Resource manager integration

This page reports about the configuration to be performed in order to interact with the cluster resource manager and the setup to define the user able to submit the commands.

Note

Before proceeding with the following steps, check that you have the required pre-requisites installed. In particular the resource manager should be installed and running. Additionally, make sure the Ophidia server source code or binary package is available on the system where the resource managere integration is being performed.

Main configuration

The main server configuration file is located in $prefix/etc/rmanager.conf. This file and the related scripts saved in $prefix/etc/script/ have to be adapted according to the scheduler (resource manager) adopted for job submission. In case of Slurm the following configuration should be adequate.

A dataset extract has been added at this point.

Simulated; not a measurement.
{"formula": "ZnAs2", "space_group": "P2_1/c", "property": "relaxed structure and ground state", "method": {"name": "BEEF-vdW", "program": "VASP 6.6.1", "in_general": "The crystal is relaxed with density functional theory in VASP, a plane-wave PAW code, using BEEF-vdW, a nonlocal van der Waals functional that was trained on molecules, solids and surfaces, with spin. DFT starts from a learned potential's guess (PET-MAD or PET-OMat) where that lies near the starting structure, and from the starting structure too where the guess goes far. A few collinear magnetic orders are tried wherever a moment survives, and the relaxation keeps the starting symmetry unless such an order lowers it. All this is at 0 K, for perfectly ordered crystals, without zero-point energy, spin–orbit coupling or a Hubbard U. VASP gives the energies, forces and stresses, and our own optimiser moves the atoms and the cell, with the stress corrected for the finite cutoff."}, "structure": {"cell": {"a": 9.462, "b": 7.846, "c": 8.201, "beta": 102.52}, "sites": [["Zn", "4e", 0.0789, 0.2485, 0.3938], ["Zn", "4e", 0.3887, 0.6006, 0.2233], ["As", "4e", 0.0688, 0.7444, 0.8929], ["As", "4e", 0.2377, 0.5123, 0.4339], ["As", "4e", 0.2435, 0.5082, 0.9355], ["As", "4e", 0.3841, 0.5752, 0.7192]], "relaxed_in": "BEEF-vdW", "starting_structure": "a measured one from the Crystallography Open Database", "before_relaxation": {"space_group": "P2_1/c", "cell": {"a": 9.287, "b": 7.691, "c": 8.01, "beta": 102.28}, "sites": [["Zn", "4e", 0.0809, 0.2479, 0.3957], ["Zn", "4e", 0.3925, 0.5963, 0.2207], ["As", "4e", 0.0691, 0.7468, 0.8919], ["As", "4e", 0.2401, 0.513, 0.4345], ["As", "4e", 0.2414, 0.5082, 0.9368], ["As", "4e", 0.3803, 0.5776, 0.7226]]}}, "values": {"volume_Å3_per_atom": 24.76, "density_g_per_cm3": 4.81, "formation_energy_eV_per_atom": -0.154, "band_gap_eV": 0.27, "least_direct_gap_eV": 0.27, "magnetic_order": "none"}, "measured": ["Measured at an unlisted temperature: a = 9.287 Å, b = 7.691 Å, c = 8.010 Å and β = 102.28° (Fleet, Acta Crystallographica B 30, 122, 1974; COD 2106677). The relaxed volume is 6.3% larger. In the measured cell, the relaxed fractional coordinates put every atom within 0.06 Å of its measured place."], "notes_on_the_results": {"notes": ["Relaxed ZnAs₂: space group P2_1/c, 24 atoms in the primitive cell, 24.76 Å³ per atom, 4.81 g/cm³", "Neighbours: Zn1 has 4 As (2 at 2.46, 1 at 2.52 and 1 at 2.54 Å) [ZnAs₄ tetrahedron]. Zn2 has 4 As (1 at 2.51, 1 at 2.54 and 2 at 2.56 Å) [ZnAs₄ tetrahedron, angles 105 to 124°]. As1 has 2 As at 2.46 and 2.47 Å and 2 Zn at 2.46 Å. As2 has 2 As at 2.47 and 2.50 Å and 2 Zn at 2.54 and 2.56 Å. As3 has 2 As at 2.46 and 2.49 Å and 2 Zn at 2.52 and 2.56 Å. As4 has 2 As at 2.49 and 2.50 Å and 2 Zn at 2.51 and 2.54 Å.", "Formation energy: −0.154 eV per atom, from hcp Zn (space group P6_3/mmc) and grey As (space group R-3m).", "Magnetism: no moments survive from a start with parallel spins.", "Band gap (BEEF-vdW): 0.27 eV, direct, at Γ."]}, "run_times": {"this_calculation": ["The learned potential PET-MAD, first guess at the structure, which DFT may not use (24 atoms): 23 s on 4 vCPUs (AMD EPYC).", "VASP, BEEF-vdW single point, 3 runs (24 atoms): from 3.9 min (12 k-points, spin-polarised, light settings) to 7.3 min (48 k-points) on 32 vCPUs (AMD EPYC), summing to 17 min.", "The learned potential PET-OMat, finite-difference Hessian to precondition DFT's relaxation (24 atoms): 10 s on 4 vCPUs (AMD EPYC).", "VASP, BEEF-vdW relaxation (24 atoms, 3×3×3 k-mesh, 4 steps): 15 min on 32 vCPUs (AMD EPYC).", "VASP, BEEF-vdW single point with band energies (24 atoms, 36 k-points, bands at 114 k-points): 22 min on 32 vCPUs (AMD EPYC).", "Together these used 29 vCPU-hours."]}}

0.0314, 0.9316], ["O", 0.1701, 0.7105, 0.8358], ["O", 0.3395, 0.8302, 0.7784], ["O", 0.4931, 0.3453, 0.71], ["O", 0.442, 0.3365, 0.7758], ["O", 0.3759, 0.0471, 0.7306], ["Hf", 0.5044, 0.449, 0.8679], ["O", 0.816, 0.648, 0.962], ["O", 0.833, 0.5645, 0.7191], ["O", 0.8328, 0.6544, 0.6588], ["Dy", 0.5092, 0.1432, 0.6889], ["O", 0.3015, 0.5115, 0.7157], ["Hf", 0.563, 0.1757, 0.8745], ["Dy", 0.5635, 0.757, 0.8049], ["O", 0.3374, 0.1527, 0.6577], ["O", 0.7774, 0.9003, 0.8295], ["Dy", 0.4755, 0.7099, 0.6884], ["O", 0.8353, 0.1861, 0.6561], ["Hf", 0.2667, 0.6544, 0.7499], ["Hf", 0.9779, 0.531, 0.8146], ["O", 0.7288, 0.2116, 0.9044], ["O", 0.0149, 0.5056, 0.9631], ["Dy", 0.1009, 0.4194, 0.6867], ["O", 0.0706, 0.5757, 0.7729], ["O", 0.7477, 0.7432, 0.7804], ["O", 0.3357, 0.1728, 0.9636], ["O", 0.1988, 0.217, 0.7393], ["Dy", 0.1498, 0.0924, 0.6864], ["Hf", 0.9877, 0.1627, 0.7455], ["Hf", 0.0246, 0.6973, 0.6862], ["O", 0.6556, 0.3434, 0.6593], ["Dy", 0.3037, 0.0116, 0.9337], ["O", 0.0025, 0.1744, 0.6991], ["Hf", 0.8311, 0.1151, 0.8137], ["Hf", 0.1665, 0.1007, 0.8603], ["O", 0.3421, 0.0485, 0.8585], ["O", 0.5805, 0.3433, 0.8401], ["O", 0.1595, 0.8377, 0.6566], ["O", 0.6658, 0.249, 0.7545], ["O", 0.8364, 0.9535, 0.7285], ["O", 0.004, 0.0072, 0.9634]]}, "definitions": "The barrier for holes is the channel's valence edge less the insulator's, and that for electrons is the insulator's conduction edge less the channel's. By our own rule, the glass's valence edge passes over one filled level for every 20 anions, which in oxides usually puts it 0.2 to 0.7 eV under the highest, and with nitrogen can put it further. Its conduction edge passes over up to as many empty levels that are spread over fewer than ten atoms.", "run_times": ["r²SCAN and HSE06 on the channel's crystal in our DFT code (8 atoms): 8 s on 16 vCPUs (Intel Xeon).", "melt, quench and vibrations of the glass with PET-MAD, 6 runs (97 atoms): 1,526 to 1,654 s each on 4 vCPUs (AMD EPYC).", "r²SCAN relaxation of the glass in our DFT code, 6 runs (97 atoms): 229 to 455 s each on 16 vCPUs (Intel Xeon).", "levels of the glass in our DFT code, once with HSE06 and twice with dielectric-dependent PBE0, 6 runs (97 atoms): 571 to 974 s each on 16 vCPUs (Intel Xeon).", "melt and quench of the insulator on the channel with PET-MAD, 10 runs (274 atoms): 1,124 to 3,062 s each on 16 vCPUs (AMD EPYC).", "r²SCAN relaxation of the stack in our DFT code, 10 runs (370 atoms): 253 to 727 s each on 16 vCPUs (Intel Xeon)."]}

SUBM_CMD_TO_SUBMIT=/usr/local/ophidia/oph-server/etc/script/oph_submit.sh
SUBM_CMD_TO_START=/usr/local/ophidia/oph-server/etc/script/oph_start.sh
SUBM_CMD_TO_CANCEL=/usr/local/ophidia/oph-server/etc/script/oph_cancel.sh
SUBM_CMD_TO_STOP=/usr/local/ophidia/oph-server/etc/script/oph_cancel.sh
SUBM_CMD_TO_COUNT=/usr/local/ophidia/oph-server/etc/script/oph_count.sh
SUBM_CMD_TO_CHECK=/usr/local/ophidia/oph-server/etc/script/oph_check.sh
SUBM_MULTIUSER=no
SUBM_GROUP=ophidia
SUBM_QUEUE_HIGH=ophidia
SUBM_QUEUE_LOW=ophidia
SUBM_PREFIX=
SUBM_POSTFIX=>/dev/null 2>&1 </dev/null

Description of the parameters (lines can be commented using #):

SUBM_CMD_TO_SUBMIT ← command or script used to submit Ophidia operators
SUBM_CMD_TO_START  ← command or script used to start cluster deployment in case dynamic deployment is enabled
SUBM_CMD_TO_CANCEL ← command or script used to stop the execution of an Ophidia operator
SUBM_CMD_TO_STOP   ← command or script used to stop a cluster already deployed
SUBM_CMD_TO_COUNT  ← command or script used to retrieve the number of hosts available to deploy a new cluster
SUBM_CMD_TO_CHECK  ← command or script used to retrieve job status at the resource manager in case POLL_TIME > 0
SUBM_MULTIUSER     ← set to "yes" to enable multi-user mode (default "no")
SUBM_GROUP         ← Linux group of Ophidia users in multi-user mode
SUBM_QUEUE_HIGH    ← name of high-priority queue, used for serial jobs
SUBM_QUEUE_LOW     ← name of low-priority queue, used for parallel jobs
SUBM_PREFIX        ← prefix added to submission strings
SUBM_POSTFIX       ← postfix appended to submission strings

The scripts provided by the package (in etc/script/) was developed under the assumption that Slurm is used as resource manager and the related tools (for instance srun, scancel and squeue) are saved in /usr/local/ophidia/extra/bin. Adapt them accordingly following th examples reported in next sections.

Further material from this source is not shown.